**Work instruction**
Write out, from the entries below, exactly the lines that run between the lines holding "Answer: electronic DOS" and "Answer: calculated band gap E_g 0.8 eV", inclusive, and stop there.

**Extracted information**
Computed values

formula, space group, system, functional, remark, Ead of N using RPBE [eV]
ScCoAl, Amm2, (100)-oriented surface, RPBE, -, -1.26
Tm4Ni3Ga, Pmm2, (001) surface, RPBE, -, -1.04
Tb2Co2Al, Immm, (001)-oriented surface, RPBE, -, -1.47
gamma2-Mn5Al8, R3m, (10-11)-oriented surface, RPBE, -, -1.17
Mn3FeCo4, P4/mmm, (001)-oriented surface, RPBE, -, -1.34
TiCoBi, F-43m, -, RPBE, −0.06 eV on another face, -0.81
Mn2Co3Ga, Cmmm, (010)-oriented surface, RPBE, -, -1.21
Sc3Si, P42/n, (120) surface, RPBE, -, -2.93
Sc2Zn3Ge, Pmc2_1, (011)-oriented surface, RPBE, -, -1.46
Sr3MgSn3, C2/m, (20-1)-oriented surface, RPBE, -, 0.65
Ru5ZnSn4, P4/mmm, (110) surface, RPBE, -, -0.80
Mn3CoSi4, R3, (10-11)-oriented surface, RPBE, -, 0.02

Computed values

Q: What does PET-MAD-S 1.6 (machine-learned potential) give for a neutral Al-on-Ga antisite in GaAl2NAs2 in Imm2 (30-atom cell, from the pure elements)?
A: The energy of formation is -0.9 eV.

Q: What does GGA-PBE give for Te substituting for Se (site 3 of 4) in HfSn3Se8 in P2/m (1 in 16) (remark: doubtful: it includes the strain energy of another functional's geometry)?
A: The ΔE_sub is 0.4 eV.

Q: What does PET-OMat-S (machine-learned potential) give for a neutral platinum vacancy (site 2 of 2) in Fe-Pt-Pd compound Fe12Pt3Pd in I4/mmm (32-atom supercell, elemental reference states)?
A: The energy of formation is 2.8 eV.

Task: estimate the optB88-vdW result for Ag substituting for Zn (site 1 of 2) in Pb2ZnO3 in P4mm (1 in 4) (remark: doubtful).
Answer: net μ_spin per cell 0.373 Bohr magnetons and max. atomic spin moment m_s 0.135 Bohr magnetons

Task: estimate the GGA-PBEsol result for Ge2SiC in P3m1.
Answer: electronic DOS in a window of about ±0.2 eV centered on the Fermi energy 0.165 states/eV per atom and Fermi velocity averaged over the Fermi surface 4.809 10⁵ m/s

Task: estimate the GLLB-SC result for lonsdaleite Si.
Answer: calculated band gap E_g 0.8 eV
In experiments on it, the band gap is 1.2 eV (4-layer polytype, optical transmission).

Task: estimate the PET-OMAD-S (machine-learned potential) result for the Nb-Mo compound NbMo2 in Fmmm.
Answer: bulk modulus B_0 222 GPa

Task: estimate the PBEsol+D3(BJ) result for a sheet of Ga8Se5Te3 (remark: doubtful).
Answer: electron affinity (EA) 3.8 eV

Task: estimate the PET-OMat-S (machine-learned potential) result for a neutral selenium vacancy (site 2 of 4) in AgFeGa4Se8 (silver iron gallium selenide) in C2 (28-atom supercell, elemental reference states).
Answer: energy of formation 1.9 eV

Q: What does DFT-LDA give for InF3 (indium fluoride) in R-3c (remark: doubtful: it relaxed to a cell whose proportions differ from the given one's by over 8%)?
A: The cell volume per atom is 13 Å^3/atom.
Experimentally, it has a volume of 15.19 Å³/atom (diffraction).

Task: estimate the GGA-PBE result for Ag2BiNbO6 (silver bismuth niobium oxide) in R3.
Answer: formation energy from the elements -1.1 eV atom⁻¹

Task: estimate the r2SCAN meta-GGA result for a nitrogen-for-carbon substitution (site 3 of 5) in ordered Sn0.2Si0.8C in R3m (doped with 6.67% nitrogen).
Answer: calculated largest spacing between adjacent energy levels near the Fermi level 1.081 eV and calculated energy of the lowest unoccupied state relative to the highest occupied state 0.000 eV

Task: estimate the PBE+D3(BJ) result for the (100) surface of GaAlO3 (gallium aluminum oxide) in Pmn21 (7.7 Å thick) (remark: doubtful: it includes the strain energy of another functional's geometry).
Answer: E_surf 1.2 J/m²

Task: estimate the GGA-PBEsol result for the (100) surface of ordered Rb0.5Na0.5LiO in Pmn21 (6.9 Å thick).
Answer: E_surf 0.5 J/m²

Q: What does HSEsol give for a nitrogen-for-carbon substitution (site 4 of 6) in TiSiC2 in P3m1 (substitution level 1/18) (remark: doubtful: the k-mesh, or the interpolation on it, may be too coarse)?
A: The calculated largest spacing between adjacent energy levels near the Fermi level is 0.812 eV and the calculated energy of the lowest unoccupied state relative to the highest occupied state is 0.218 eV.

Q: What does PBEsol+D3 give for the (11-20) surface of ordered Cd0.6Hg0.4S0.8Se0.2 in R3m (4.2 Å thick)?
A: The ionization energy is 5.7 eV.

...

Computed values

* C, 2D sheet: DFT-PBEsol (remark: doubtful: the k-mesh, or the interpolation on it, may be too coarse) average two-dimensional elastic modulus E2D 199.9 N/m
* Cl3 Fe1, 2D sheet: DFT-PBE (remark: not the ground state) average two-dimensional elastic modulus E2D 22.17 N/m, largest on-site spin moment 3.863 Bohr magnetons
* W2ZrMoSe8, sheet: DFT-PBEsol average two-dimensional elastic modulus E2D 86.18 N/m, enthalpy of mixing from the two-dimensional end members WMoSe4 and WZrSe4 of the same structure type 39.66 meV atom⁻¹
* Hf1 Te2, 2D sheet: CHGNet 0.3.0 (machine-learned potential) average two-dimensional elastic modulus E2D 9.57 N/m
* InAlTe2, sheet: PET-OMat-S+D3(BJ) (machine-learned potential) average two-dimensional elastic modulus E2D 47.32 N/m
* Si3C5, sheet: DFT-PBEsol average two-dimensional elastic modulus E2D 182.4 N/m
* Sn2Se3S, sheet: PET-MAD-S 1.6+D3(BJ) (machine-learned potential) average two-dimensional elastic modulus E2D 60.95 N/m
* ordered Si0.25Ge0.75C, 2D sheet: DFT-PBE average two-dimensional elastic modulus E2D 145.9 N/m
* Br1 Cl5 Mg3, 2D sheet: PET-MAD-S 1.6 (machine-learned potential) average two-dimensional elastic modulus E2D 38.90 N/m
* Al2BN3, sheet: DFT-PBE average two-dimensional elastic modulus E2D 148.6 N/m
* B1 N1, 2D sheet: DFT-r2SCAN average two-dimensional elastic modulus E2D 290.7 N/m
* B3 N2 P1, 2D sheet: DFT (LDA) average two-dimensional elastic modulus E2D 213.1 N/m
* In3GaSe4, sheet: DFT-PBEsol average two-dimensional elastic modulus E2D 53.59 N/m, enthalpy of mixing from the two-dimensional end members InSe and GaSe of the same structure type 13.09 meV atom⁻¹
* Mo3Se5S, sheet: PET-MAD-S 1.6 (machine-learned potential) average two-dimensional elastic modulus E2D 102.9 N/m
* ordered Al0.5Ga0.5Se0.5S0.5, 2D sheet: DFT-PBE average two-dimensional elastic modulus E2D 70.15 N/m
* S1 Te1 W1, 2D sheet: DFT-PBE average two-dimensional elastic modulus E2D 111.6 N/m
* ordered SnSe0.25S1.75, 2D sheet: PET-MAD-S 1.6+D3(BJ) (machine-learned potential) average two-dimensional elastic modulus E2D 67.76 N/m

**Response area**
Answer: electronic DOS in a window of about ±0.2 eV centered on the Fermi energy 0.165 states/eV per atom and Fermi velocity averaged over the Fermi surface 4.809 10⁵ m/s

Task: estimate the GLLB-SC result for lonsdaleite Si.
Answer: calculated band gap E_g 0.8 eV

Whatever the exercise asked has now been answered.